At position $j$, the values of $r_j$ are constrained by feasibility of completing the composition. After choosing $r_j$, the remaining value $T_{j-1} = T_j - r_j$ must satisfy
$$0 \le T_{j-1} \le M_{j-1}.$$
Hence
$$T_j - M_{j-1} \le r_j \le T_j,$$
together with $0 \le r_j \le m_j$. The admissible interval is therefore
$$L_j = \max(0,, T_j - M_{j-1}),\qquad U_j = \min(m_j,, T_j).$$
Lexicographic order on $(r_s,\dots,r_0)$ is taken with $r_s$ most significant, so $r_0$ varies fastest.
The first solution is obtained by choosing each component at its minimal feasible value with $T_s = t$:
$$r_j = L_j \quad (s \ge j \ge 0).$$
Algorithm B (Bounded compositions)
Sentinels $M_{-1} = 0$, $r_{s+1} = 0$ are used for uniform indexing.
B1. [Initialize.] Set $r_j \leftarrow 0$ for $0 \le j \le s$. Set $r_{s+1} \leftarrow 0$. Set $T \leftarrow t$. Compute $M_j = \sum_{i=0}^j m_i$ for $0 \le j \le s$.

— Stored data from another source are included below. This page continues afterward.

Simulation summary

optB88-vdW//r2SCAN+rVV10 gives the reaction O-H* + GaMe3 → O-GaMe2* + CH4 (GaMe3 = trimethylgallium) on amorphous SiO2 with 4.1 OH per nm² (1.45 nm² cell) (remark: r2SCAN+rVV10 missed its lab check on barriers; one patch of a glass that a learned potential made; the slab has a lower form) an activation barrier (from the adsorbed state) of 0.28 eV and a transition-state energy (relative to the separated reactants) of -0.48 eV.

HSE06-D3(BJ)//r2SCAN+rVV10 gives the reaction SiH3CH3(g) → SiH2CH3* + H* (dissociative adsorption) at the two atoms of one dimer (bare Si and bare Si) on Si(001)-(2×1) with all other surface sites capped by Cl (A = 2.36 nm² per surface cell) (remark: r2SCAN+rVV10 missed its lab check on barriers) an activation barrier (from the adsorbed state) of 0.31 eV, a transition-state energy (relative to the separated reactants) of -0.60 eV and a reverse barrier of 2.02 eV.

Computed values

Q: What does MS0 give for V$_\text{Ta}^{0}$ (next to 14 Ta) in a sheet of Ta$_5$Se$_2$ (28 atoms/cell)?
A: The work function is 3.88 eV.

Q: What does hybrid DFT (HSE06) give for the (10$\bar{1}$0) surface plane of NbMoCo$_4$ (space group P$\bar{3}$m1) (8.1 Å thin film) (remark: doubtful)?
A: The work function is 4.23 eV.

Task: estimate the DFT (LDA) result for the (11$\bar{2}$0) surface plane of LaIrNi$_2$ (space group R3m) (6.3 Å thin film).
Answer: work function 3.98 eV

Task: estimate the hybrid DFT (HSE06) result for the (110) surface plane of NbRh$_2$Al$_3$ (space group P4/mmm) (10.4 Å thin film).
Answer: work function 4.47 eV

Q: What does DFT (r2SCAN) give for the (100) surface plane of Y$_4$SiGeS$_2$ (space group I$\bar{4}$m2) (14.1 Å thin film)?
A: The work function is 3.75 eV.

Task: estimate the r2SCAN+SOC result for the (110) surface plane of BaCaZn (space group P4/mmm) (10.9 Å thin film).
Answer: work function 2.59 eV

Task: estimate the rMGGAC result for a two-dimensional (2D) nanosheet of NbSn$_2$S$_6$ (space group R$\bar{3}$) (2-layer) (remark: doubtful: the cells may differ in a second way, such as a distortion that only some of them made, so their differences needn't come from the stated change).
Answer: work function 5.96 eV

Task: estimate the r2SCAN+rVV10 result for the (100) surface plane of FeIr$_2$Rh (space group I4/mmm) (7.6 Å thin film).
Answer: work function 5.11 eV

Q: What does r2SCAN+rVV10 give for the (110) surface plane of Mg$_2$ScPd (space group F$\bar{4}$3m) (4.7 Å thin film)?
A: The work function is 3.82 eV.

Q: What does hybrid DFT (HSE06) give for the (11$\bar{2}$0) surface plane of Co$_2$Pd$_2$Ni (space group R3m) (6.5 Å thin film) (remark: doubtful: the run may have ended in a false, metastable or unconverged electronic or spin state)?
A: The work function is 4.34 eV.

Q: What does DFT-PBEsol give for the (10-10) surface of IrCo2Pt (space group R-3m) (7.6 Å film)?
A: The work function is 5.10 eV.

Q: What does hybrid DFT (HSE06) give for the (001) surface plane of YZn$_2$Ge$_2$ (space group Cmcm) (7.9 Å thin film)?
A: The work function is 3.94 eV.

Task: estimate the DFT (r2SCAN) result for the (100) surface of Ti2Pt (space group I4/mmm) (7.8 Å film).
Answer: work function 3.70 eV

Task: estimate the SOGGA result for the (101) surface plane of Y$_3$RuNi$_2$ (space group P4/mmm) (12.7 Å thin film).
Answer: work function 3.27 eV

Task: estimate the r2SCAN+D3(BJ) result for the (101) surface plane of Ta$_2$Ge (space group I4/mcm) (10.0 Å thin film).
Answer: work function 4.01 eV

Task: estimate the DFT-PBEsol result for a (010) surface slab of AgInTiS$_3$ (thickness t ≈ 8 Å (ordered-cell indices), Tl substitution at the outermost In sites).
Answer: work function 4.18 eV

Calculated properties

SiNiGe [Pnma] by PET-OMat-S (machine-learned potential) → lowest optical-branch frequency at the BZ center (negative for an imaginary mode) 80.48 cm^-1
LiO2Br [Cmcm] by rev-vdW-DF2 → lowest optical-branch frequency at the BZ center (negative for an imaginary mode) 52.87 cm^-1
GaAlPSb [P3m1], +1.12% shear strain between [0001] and [11-20] by r2SCAN → lowest optical-branch frequency at the BZ center (negative for an imaginary mode) 58.46 cm^-1
tetragonal CaCrIrGe2 [I-4m2, No. 119] by SevenNet-l3i5 (machine-learned potential) → lowest optical-branch frequency at the BZ center (negative for an imaginary mode) 101.9 cm^-1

First-principles data

crystal, space group, measured, theory, result
rhombohedral K3Tl3As2 (potassium thallium arsenide), "R32, no. 155", -, r²SCAN+rVV10, density 4.92 g/cm³; energy above competing phases 111 meV/atom; cohesive energy 2.25 eV/atom
trigonal SnMgTeO6, "P312, no. 149", -, DFT-PBE, density 5.88 g/cm³; energy above competing phases 56 meV/atom; cohesive energy 4.39 eV/atom
orthorhombic TcSb (technetium antimonide), "Pnma, no. 62", -, r²SCAN+rVV10, density 10.02 g/cm³; cohesive energy 4.67 eV/atom; states at Fermi level 0.748 per eV per atom
monoclinic La6B2C3Br3, "P2/m, no. 10", -, DFT-r2SCAN, density 5.72 g/cm³; energy above competing phases -13 meV/atom; cohesive energy 5.57 eV/atom; states at Fermi level 0.30 per eV per atom
monoclinic TiYO3F, "C2/m, no. 12", -, DFT-r2SCAN, density 4.16 g/cm³; energy above competing phases 38 meV/atom; cohesive energy 6.78 eV/atom
cubic BPO4 (boron phosphate), "P-43n, no. 218", BPO4 (I-4): density 2.81 g/cm³, r²SCAN+rVV10, density 2.28 g/cm³; cohesive energy 6.03 eV/atom
orthorhombic intermetallic NaHg, "Cmmm, no. 65", -, DFT-r2SCAN, density 7.39 g/cm³; energy above competing phases -17 meV/atom; cohesive energy 1.03 eV/atom; states at Fermi level 0.36 per eV per atom
tetragonal CuNi4O5 (copper nickel oxide), "I4/m, no. 87", -, DFT-r2SCAN, density 6.90 g/cm³; energy above competing phases 44 meV/atom; cohesive energy 4.71 eV/atom
cubic intermetallic Li2HgCd, "Fm-3m, no. 225", -, DFT-r2SCAN, density 7.68 g/cm³; energy above competing phases 9 meV/atom; cohesive energy 1.48 eV/atom; states at Fermi level 0.29 per eV per atom
LaTmO3, Pnma, -, DFT-r2SCAN, density 8.04 g/cm³; energy above competing phases -5 meV/atom
orthorhombic CePtN (cerium platinum nitride), "Cmcm, no. 63", -, DFT-r2SCAN, density 10.99 g/cm³; cohesive energy 5.87 eV/atom; states at Fermi level 0.211 per eV per atom
orthorhombic BiBrF2, "Pmmn, no. 59", -, r²SCAN+rVV10, density 6.61 g/cm³; cohesive energy 3.44 eV/atom
rhombohedral AlSbF6, "R-3, no. 148", -, DFT-r2SCAN, density 4.03 g/cm³; cohesive energy 4.49 eV/atom
triclinic BiHg2BeF7 (bismuth mercury beryllium fluoride), "P1, no. 1", -, DFT-r2SCAN, density 7.39 g/cm³; energy above competing phases 28 meV/atom; cohesive energy 3.57 eV/atom
tetragonal BaCo2P2 (barium cobalt phosphide), "I4/mmm, no. 139", -, DFT-PBEsol, density 6.17 g/cm³; states at Fermi level 0.88 per eV per atom
tetragonal Mn3As2 (manganese arsenide), "P42/nmc, no. 137", -, r²SCAN+rVV10, density 5.14 g/cm³; cohesive energy 3.69 eV/atom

Simulation summary

ScLa$_{3}$O$_{6}$ (space group No. 148) by MACE-MPA-0 (machine-learned potential) => max. Γ phonon freq. (computed cell) 531.4 cm-1
AuB$_{4}$ (space group No. 166) by MACE-MPA-0 (machine-learned potential) => ΔE$_{f}$ 0.34 eV per atom
InIrMn$_{2}$ (space group No. 216) by DFT (r2SCAN) (remark: not the ground state; without LO-TO splitting) => highest optical phonon frequency at Γ 229 cm-1
AgZnPd$_{6}$Fe$_{4}$ (space group No. 139) by DFT (r2SCAN) => cell volume per atom 14.2 Å^3/atom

DFT results

| Compound | Symmetry | Functional | Plasma frequency [eV] | Root mean square (RMS) electron velocity on the Fermi surface [×10⁵ m/s] | ρ0 × λ [×10⁻¹⁶ Ω m²] | Minimum plasma frequency [eV] | Largest principal value of ωp [eV] | ρ × λ (best axis) [×10⁻¹⁶ Ω m²] |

For $j$ from $s$ down to $0$, set
$$r_j \leftarrow \max(0,, T - M_{j-1}),$$
then update $T \leftarrow T - r_j$.
B2. [Visit.] Visit $(r_s,\dots,r_0)$.
B3. [Find $j$.] Set $j \leftarrow 0$. While $j \le s$ and
$$r_j = U_j,$$
set $j \leftarrow j+1$.
B4. [Done?] If $j > s$, terminate.
B5. [Increase $r_j$.] Set $T \leftarrow T + r_j$. Replace $r_j \leftarrow r_j + 1$. Then for $k = j-1, j-2, \dots, 0$, set
$$r_k \leftarrow L_k(T),$$
where $L_k(T) = \max(0,, T - M_{k-1})$ computed with current remaining sum $T$, and update $T \leftarrow T - r_k$. Return to B2.
Correctness follows from invariants on $T_j$ and feasibility bounds. At each step B3, indices $0,\dots,j-1$ are at their maximal feasible values, so any increment of $r_j$ preserves lexicographic minimality of the suffix. Step B5 restores the minimal feasible completion under the updated remaining sum, ensuring the next lexicographic configuration is produced. Exhaustion occurs exactly when no index can be increased, which is equivalent to $r_j = U_j$ for all $j$, so all bounded compositions are generated once and only once.
This completes the proof. ∎